NEW YORK, NY - Mortgage rates declined for a second week in a row, with the benchmark 30-year fixed mortgage now 4.05 percent, according to Bankrate.com's weekly national survey. The 30-year fixed mortgage has an average of 0.22 discount and origination points.
The larger jumbo 30-year fixed fell sharply to 3.93 percent, now one-eighth of a percentage point below the smaller conforming 30-year fixed mortgage, while the average 15-year fixed mortgage sank to 3.29 percent. Adjustable mortgage rates also retreated, with the 5-year, 7-year, and 10-year ARMs pulling back to 3.40 percent, 3.60 percent, and 3.81 percent, respectively.
Persistent concerns about the Chinese economy have sparked considerable volatility in financial markets. This has benefited mortgage shoppers, as the heightened demand for the safety of U.S. bonds bring bond yields and mortgage rates lower. Mortgage rates are closely related to yields on long-term government bonds.
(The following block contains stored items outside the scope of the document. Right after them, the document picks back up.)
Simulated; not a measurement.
{"formula": "C12H15NO", "space_group": "P2_1", "property": "spin–orbit splittings at the band edges", "method": {"name": "r²SCAN with spin–orbit coupling", "program": "dft", "known_error": "In our tests on 11 semiconductors with no atom heavier than tellurium, r²SCAN's split-off energies were typically 5% under the measured ones (in Carrier and Wei, arXiv:cond-mat/0403409), while its gaps are usually too narrow, and its spin splittings have had only one test against measurement (Sakano et al., arXiv:1205.3005)."}, "notes": ["The bands, and so the gap, were made self-consistent with spin–orbit coupling, with no atom moved.", "Coordinates of k are in the reciprocal axes of the conventional cell.", "The remaining notes are on the crystal's structure and ground state.", "In a crystal of molecules, the gap in r²SCAN+rVV10 was typically 35 to 45% narrower than by G₀W₀ in our tests."], "values": {"r²SCAN_gap_without_the_coupling_eV": 3.96, "r²SCAN_gap_with_the_coupling_eV": 3.96, "valence_top_at": "near k = (0.5, 0.33, 0)", "conduction_bottom_at": "zone-boundary point k = (0.5, 0, −0.5)", "valence_spin_splitting_meV": 0, "conduction_spin_splitting_meV": 0, "conduction_spin_splitting_coefficient_α_eV_Å": "under 0.05"}, "structure": {"cell": {"a": 7.15, "b": 6.384, "c": 10.873, "beta": 101.88}, "sites": [["C", "2a", 0.0051, 0, 0.2555], ["C", "2a", 0.0424, 0.1048, 0.7673], ["C", "2a", 0.0999, 0.347, 0.9565], ["C", "2a", 0.108, 0.3244, 0.8155], ["C", "2a", 0.1131, 0.0417, 0.6495], ["C", "2a", 0.1581, 0.9882, 0.3482], ["C", "2a", 0.2792, 0.2405, 0.0301], ["C", "2a", 0.3246, 0.3538, 0.821], ["C", "2a", 0.3305, 0.0449, 0.6755], ["C", "2a", 0.367, 0.4072, 0.6039], ["C", "2a", 0.4069, 0.2665, 0.7118], ["C", "2a", 0.4234, 0.2645, 0.9474], ["H", "2a", 0.0339, 0.7844, 0.0257], ["H", "2a", 0.0464, 0.6543, 0.7789], ["H", "2a", 0.0555, 0.1473, 0.5717], ["H", "2a", 0.0613, 0.8854, 0.6188], ["H", "2a", 0.1136, 0.5958, 0.2482], ["H", "2a", 0.1062, 0.5126, 0.9806], ["H", "2a", 0.0979, -0.0089, 0.8416], ["H", "2a", 0.2155, 0.8408, 0.389], ["H", "2a", 0.2299, 0.1299, 0.3879], ["H", "2a", 0.2598, 0.0721, 0.043], ["H", "2a", 0.3331, 0.3059, 0.1234], ["H", "2a", 0.3558, 0.5222, 0.8321], ["H", "2a", 0.3871, -0.0115, 0.5959], ["H", "2a", 0.3869, 0.9417, 0.7553], ["H", "2a", 0.437, 0.7625, 0.2572], ["O", "2a", 0.4073, 0.7234, 0.0243], ["N", "2a", 0.3372, 0.5186, 0.5184]], "relaxed_in": "r²SCAN+rVV10", "starting_structure": "a measured one from the Crystallography Open Database"}, "ground_state": {"method": "r²SCAN+rVV10", "program": "dft", "energy_above_hull_meV_per_atom": 173, "magnetic_order": "none"}, "notes_on_the_results": {"notes": ["Without the coupling, neither edge is a threefold level that lies clear of the other bands, so no split-off energy is given.", "Spins at the valence edge: the band's two branches lie within 1 meV of each other. The edge lies 0.164 Å⁻¹ from the zone-boundary point k = (0.5, 0.5, 0), where time reversal makes them meet, and 26 meV higher than the band there. That is more than the splitting, so the edge has been moved by something else, and no linear coefficient describes it.", "Spins at the conduction edge: the band's two branches lie within 1 meV of each other. Near the zone-boundary point k = (0.5, 0, −0.5) they have no splitting that is linear in k, or one with a coefficient under 0.05 eV Å.", "The remaining notes are on the crystal's structure and ground state.", "Its volume ends 5% smaller than in the measured structure from which it began. The calculation leaves out thermal and zero-point expansion."]}, "run_times": {"this_property": ["r²SCAN single point, 2 runs (58 atoms): 9 s (24 k-points) and 52 s (90 k-points) on 16 vCPUs.", "r²SCAN single point with band energies, 3 runs (58 atoms, 24 k-points): from 12 s (bands at 15 k-points) to 22 s (bands at 76 k-points) on 16 vCPUs (AMD EPYC), summing to 50 s.", "r²SCAN+SOC single point with band energies (58 atoms, 24 k-points, with a search for the band edges over many further k-points): 95 s on 16 vCPUs (AMD EPYC).", "Together these used 55 vCPU-minutes."]}}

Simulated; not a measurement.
{"formula": "C8H20Cl4CuN2O4", "space_group": "P2_1/c", "property": "effective masses", "method": {"name": "r²SCAN+rVV10 without spin–orbit coupling or phonons, as the bare bands' conductivity masses, averaged over each edge's carriers at 300 K", "program": "The DFT code and BoltzTraP2 26.3.1"}, "notes": ["The layers lie in the bc plane.", "A carrier's mass is the harmonic mean over directions.", "The distance to the next band is the least at one k-point, among the states within 0.1 eV of the edge.", "A density-of-states mass is that of one band with both spins which would hold as many carriers.", "The moments are held in their order, which a real crystal may have lost at 300 K. Another order, even of nearly the same energy, can halve or double a heavy mass.", "Values are capped at 50 mₑ. A heavier mass is only rough, and the interpolation's noise can make it far too light.", "Coordinates of k are in the reciprocal axes of the conventional cell.", "The remaining notes are on the crystal's structure and ground state.", "r²SCAN binds monovalent Cu in halides too weakly against divalent Cu and the metal, by 0.3 to 0.5 eV for each Cu atom in our tests against measurement. So it makes the real CuCl, CuBr and CuI unstable, and halides with less Cu too stable.", "Without a U, the gap in r²SCAN+rVV10 of a compound with moments on an open d shell can be several times too narrow.", "r²SCAN+rVV10 can choose the wrong magnetic order, or give one to a crystal that really has none."], "caution": "Some of these results are doubtful; see the notes after them.", "structure": {"cell": {"a": 14.91, "b": 7.002, "c": 7.5, "beta": 89.51}, "sites": [["N", "4e", 0.1417, 0.0232, 0.4774], ["H", "4e", 0.1078, 0.504, 0.8614], ["H", "4e", 0.1085, 0.5487, 0.0788], ["H", "4e", 0.1376, 0.1688, 0.502], ["H", "4e", 0.2363, 0.6914, 0.9372], ["H", "4e", 0.2648, 0.0341, 0.344], ["H", "4e", 0.2514, 0.5457, 0.2453], ["H", "4e", 0.2887, 0.1669, 0.6469], ["H", "4e", 0.3814, 0.7216, 0.0976], ["H", "4e", 0.4207, -0.0047, 0.5119], ["H", "4e", 0.4525, 0.0729, 0.0998], ["Cu", "2a", 0, 0, 0], ["C", "4e", 0.2368, 0.5376, 0.9611], ["C", "4e", 0.2871, 0.0118, 0.6295], ["C", "4e", 0.3818, 0.5669, 0.1221], ["C", "4e", 0.4328, 0.5361, 0.2907], ["O", "4e", 0.3992, 0.0365, 0.9248], ["O", "4e", 0.4837, 0.0975, 0.2174], ["Cl", "4e", 0.0198, 0.7107, 0.2686], ["Cl", "4e", 0.1528, 0.0288, 0.0286]], "relaxed_in": "r²SCAN+rVV10", "starting_structure": "a measured one from the Crystallography Open Database"}, "values": {"electron_mass_mₑ": 4.1, "electron_masses_by_direction_mₑ": {"along c": 2.6, "along b": 2.9, "along a": "over 50"}, "electron_mass_within_layers_mₑ": 2.8, "electron_density_of_states_mass_mₑ": 7.9, "effective_density_of_conduction_states_at_300_K_per_cm3": 5.6e+20, "conduction_bottom_at": "zone-boundary point k = (0, 0, 0.5)", "distance_to_the_next_conduction_band_of_its_spin_eV": 0.0, "distance_to_the_conduction_bottom_of_the_other_spin_eV": 2.51, "hole_mass_mₑ": 2.7, "hole_masses_by_direction_mₑ": {"along c": 1.7, "along b": 1.9, "along a": "over 50"}, "hole_mass_within_layers_mₑ": 1.8, "hole_density_of_states_mass_mₑ": 2.0, "effective_density_of_valence_states_at_300_K_per_cm3": 6.9e+19, "valence_top_at": "zone-boundary point k = (0.5, 0, 0)", "distance_to_the_next_valence_band_of_its_spin_eV": 0.0, "distance_to_the_valence_top_of_the_other_spin_eV": 0.45}, "ground_state": {"method": "r²SCAN+rVV10", "program": "dft", "energy_above_hull_meV_per_atom": 95, "magnetic_order": "ferromagnetic", "kind_of_order_is_decided_in_this_method": false}, "notes_on_the_results": {"notes": ["Electrons, whose edge lies at the zone-boundary point k = (0, 0, 0.5): 2.64 mₑ along c, 2.87 along b and over 710 along a, with a harmonic mean of 4.12. Within the layers the mass runs from 2.64 mₑ along c to 2.87 along b, with a harmonic mean of 2.75. Their density-of-states mass, that of one band with both spins which would hold as many carriers as all their valleys do, is 7.91 mₑ. Two bands of one spin meet at the edge, to within 5 meV. The other spin's edge lies about 2.51 eV higher.", "Holes, whose edge lies at the zone-boundary point k = (0.5, 0, 0): 1.72 mₑ along c, 1.88 along b and over 820 along a, with a harmonic mean of 2.70. Within the layers the mass runs from 1.72 mₑ along c to 1.88 along b, with a harmonic mean of 1.80. Their density-of-states mass, that of one band with both spins which would hold as many carriers as all their valleys do, is 1.96 mₑ. At the edge's own wavevector, the next band of its spin lies 0.10 eV lower. Among the states within 0.1 eV of the edge, that vertical distance falls to zero. The other spin's edge lies about 0.45 eV lower.", "The gap of these bands, 1.10 eV, is well under HSE06's, 2.85, but HSE06 can overstate the gaps of such compounds, so either may be the nearer.", "The remaining notes are on the crystal's structure and ground state.", "Its volume ends 5% smaller than in the measured structure from which it began. The calculation leaves out thermal and zero-point expansion.", "The magnetic order is undecided, since the lowest states are too close to rank with confidence."], "on_the_method": {"known_error": "We have no test on magnets or on bands as narrow as its electrons', whose masses depend strongly on the functional, and whose real carriers often hop as small polarons."}}, "run_times": {"this_property": ["r²SCAN+rVV10 single point with band energies, 7 runs (78 atoms, 48 k-points, spin-polarised): from 44 s (bands at 1 k-point) to 15 min (bands at 168 k-points) on 16 vCPUs (Intel Xeon), summing to 32 min.", "BoltzTraP2, band interpolation and Boltzmann transport (78 atoms, 5 bands, 432 irreducible k-points): 8 s on 4 vCPUs (AMD EPYC).", "Together these used 8.6 vCPU-hours."]}}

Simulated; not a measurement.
{"formula": "Cs2RbAg3Sb2", "space_group": "R-3m", "property": "orbital make-up of the electronic states", "method": {"name": "r²SCAN+rVV10, with Löwdin's projections of the states", "program": "our DFT code", "known_error": "In our tests on 61 crystals, our DFT code and VASP agreed within 0.05 eV on a centre and 1 point on a share nine times in ten, but another choice of orbitals often changes a share by 10 to 60% of itself, and typically moves a centre by 0.1 eV, or by 0.3 for an early metal's d and 0.7 for a metal's p."}, "notes": ["Our DFT code projects the states on free atoms' orbitals, made orthogonal by Löwdin's method, and our own script averages over energy, so counts and shares are approximate.", "A shell's centre is the mean energy of the middle 80% of its filled states, over all its element's atoms, and its marks are the means around their 10% and 90% points. Its count includes its share of the bonds, so a formally empty shell has one too.", "The shares of the highest filled and the lowest empty state are means over any states that are degenerate with them. Those within 0.3 eV can differ, since a flatter band nearby can outweigh that state.", "The empty d shell of Cs isn't projected on, so the other atoms' shares take in part of that weight.", "These states are calculated without spin–orbit coupling, which would split Cs 5p, Rb 4p and Sb 5p.", "The remaining notes are on the crystal's structure and ground state.", "The gap in r²SCAN+rVV10 is typically 20 to 30% too narrow, by our tests."], "caution": "Some of these results are doubtful; see the notes after them.", "values": {"filled_shells": {"Cs 5p": {"electrons_per_atom": 6.0, "centre_eV": -8.99, "lower_mark_eV": -9.5, "upper_mark_eV": -8.3}, "Rb 4p": {"electrons_per_atom": 6.0, "centre_eV": -12.22, "lower_mark_eV": -12.3, "upper_mark_eV": -12.2}, "Ag 4d": {"electrons_per_atom": 9.9, "centre_eV": -3.81, "lower_mark_eV": -4.4, "upper_mark_eV": -3.2}, "Sb 5s": {"electrons_per_atom": 1.7, "centre_eV": -8.19, "lower_mark_eV": -9.5, "upper_mark_eV": -4.4}, "Sb 5p": {"electrons_per_atom": 4.4, "centre_eV": -1.04, "lower_mark_eV": -3.8, "upper_mark_eV": -0.2}}, "shares_within_0.3_eV_of_the_valence_band_top_percent": {"Sb 5p": 84, "Ag 4d": 7, "the rest": 9}, "shares_within_0.3_eV_of_the_conduction_band_bottom_percent": {"Sb 5p": 9, "Sb 5s": 3, "Ag 4d": 1, "the rest": 87}, "shares_of_the_highest_filled_state_percent": {"Sb 5p": 88, "Ag 4d": 7, "the rest": 5}, "shares_of_the_lowest_empty_state_percent": {"Sb 5p": 16, "Sb 5s": 4, "the rest": 79}}, "structure": {"cell": {"a": 6.561, "c": 22.902}, "sites": [["Cs", "6c", 0, 0, 0.4143], ["Rb", "3a", 0, 0, 0], ["Ag", "9d", 0.5, 0, 0.5], ["Sb", "6c", 0, 0, 0.2509]], "relaxed_in": "r²SCAN+rVV10", "starting_structure": "a calculated one from the Open Quantum Materials Database"}, "ground_state": {"method": "r²SCAN+rVV10", "program": "our DFT code", "energy_above_hull_meV_per_atom": 33, "magnetic_order": "none"}, "notes_on_the_results": {"notes": ["Energies are from the valence-band top, and states are counted down to −12 eV, or −17 for Cs 5p, Rb 4p, Sb 5s and Sb 5p. A shell may have gaps between its marks, so its centre is a mean and needn't be a level. Weight in a distant band can pull a mark far out, and the centre too.", "The highest energy at which Cs 5p holds most of the states is −8.51 eV, with no empty range between that and the next filled states. The highest energy at which Rb 4p holds most of the states is −12.16 eV, and the next band begins 2.55 eV above that.", "The rest of the states lies in shells that aren't named, such as most elements' outer s, or in no orbital, as between the atoms. At the conduction-band bottom it is so large that the named shells are a poor description. Most metals' empty p shells aren't projected on, so their neighbours' counts and shares take in part of that weight."]}, "run_times": {"this_property": ["Our DFT code, r²SCAN+rVV10 single point with density of states (8 atoms, 5×5×5 k-mesh, 10×10×10 k-mesh for the density of states): 25 s on 16 vCPUs (Intel Xeon)."]}}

At the current average 30-year fixed mortgage rate of 4.05 percent, the monthly payment for a $200,000 loan is $960.60.
30-year fixed: 4.05% -- down from 4.11% last week (avg. points: 0.22)
15-year fixed: 3.29% -- down from 3.38% last week (avg. points: 0.15)
5/1 ARM: 3.40% -- down from 3.46% last week (avg. points: 0.19)
Bankrate's national weekly mortgage survey is conducted each Wednesday from data provided by the top 10 banks and thrifts in 10 top markets.
For a full analysis of this week's move in mortgage rates, go to www.bankrate.com
The survey is complemented by Bankrate's weekly Rate Trend Index, in which a panel of mortgage experts predicts which way the rates are headed over the next seven days. More than half of this week's respondents – 54 percent - don't expect mortgage rates to change much in the next seven days, while 38 percent forecast further declines. Just 8 percent predict mortgage rates will rebound in the coming week.